* _Directions for this task_:
Please answer these questions from the post on combining Optionals below.
1. What result does the writer want when the first operand is empty and the second is optional(y)?
2. Which method did the writer initially assume would work?

* _Source extract_:
=== Section Start ===

I have 2 Optionals (or Maybe objects) that I would like to combine so that I get the following results:

                ||       first operand 
    second      ++-------------+-------------
    operand     ||    empty    | optional(x)
    ============||=============|=============
    empty       ||    empty    | optional(x)
    ------------++-------------+-------------
    optional(y) || optional(y) |optional(x+y)

In other words, a non-empty Optional always replaces/overwrites an empty one, and two non-empty Optionals are combined according to some + function.

Initially, I assumed that the standard monadic flatMap method would do the trick, but (at least in Java) Optional.flatMap always returns an empty optional when the original Optional was already empty (and I'm not sure if any other implementation would comply with the Monad Laws).

=== Section End ===

* _Dataset extract_:

=== Section Start ===

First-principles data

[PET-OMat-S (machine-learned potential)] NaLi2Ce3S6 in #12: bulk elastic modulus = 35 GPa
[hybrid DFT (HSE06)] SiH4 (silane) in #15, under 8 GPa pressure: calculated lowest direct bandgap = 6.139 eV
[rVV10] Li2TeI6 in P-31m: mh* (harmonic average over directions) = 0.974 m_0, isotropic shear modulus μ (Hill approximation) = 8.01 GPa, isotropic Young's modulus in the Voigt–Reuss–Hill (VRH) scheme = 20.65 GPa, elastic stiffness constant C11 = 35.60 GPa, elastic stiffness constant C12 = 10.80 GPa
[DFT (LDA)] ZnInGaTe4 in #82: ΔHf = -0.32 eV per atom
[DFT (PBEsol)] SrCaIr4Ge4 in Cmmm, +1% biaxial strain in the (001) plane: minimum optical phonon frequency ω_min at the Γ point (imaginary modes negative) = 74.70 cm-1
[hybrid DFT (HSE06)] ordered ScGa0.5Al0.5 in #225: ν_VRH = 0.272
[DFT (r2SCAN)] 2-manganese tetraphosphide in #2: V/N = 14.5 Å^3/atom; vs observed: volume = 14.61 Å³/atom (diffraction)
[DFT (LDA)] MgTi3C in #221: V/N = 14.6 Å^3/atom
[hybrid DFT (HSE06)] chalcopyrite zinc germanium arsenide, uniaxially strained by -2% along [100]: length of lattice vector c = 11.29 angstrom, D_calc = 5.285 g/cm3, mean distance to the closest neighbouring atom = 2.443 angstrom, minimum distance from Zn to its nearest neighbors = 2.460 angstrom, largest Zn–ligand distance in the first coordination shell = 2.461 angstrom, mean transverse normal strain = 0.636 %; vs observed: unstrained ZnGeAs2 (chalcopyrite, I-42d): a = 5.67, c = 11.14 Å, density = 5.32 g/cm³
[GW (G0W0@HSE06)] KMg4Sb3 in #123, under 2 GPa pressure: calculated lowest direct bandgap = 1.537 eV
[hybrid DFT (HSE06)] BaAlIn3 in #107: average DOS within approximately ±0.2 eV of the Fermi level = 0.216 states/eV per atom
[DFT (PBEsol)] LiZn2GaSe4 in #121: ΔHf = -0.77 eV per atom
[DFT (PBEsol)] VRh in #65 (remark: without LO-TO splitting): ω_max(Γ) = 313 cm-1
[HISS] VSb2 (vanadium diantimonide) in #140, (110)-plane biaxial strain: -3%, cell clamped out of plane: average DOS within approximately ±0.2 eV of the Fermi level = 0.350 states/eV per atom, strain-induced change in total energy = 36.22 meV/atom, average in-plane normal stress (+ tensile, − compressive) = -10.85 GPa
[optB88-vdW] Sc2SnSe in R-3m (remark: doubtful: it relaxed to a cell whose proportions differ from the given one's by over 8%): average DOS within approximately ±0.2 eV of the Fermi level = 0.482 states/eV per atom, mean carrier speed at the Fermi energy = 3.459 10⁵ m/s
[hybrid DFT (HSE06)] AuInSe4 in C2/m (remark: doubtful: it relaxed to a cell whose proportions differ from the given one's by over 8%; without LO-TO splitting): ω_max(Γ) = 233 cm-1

=== Section End ===

* _Solved problem_:
1. optional(y)
2. The standard monadic flatMap method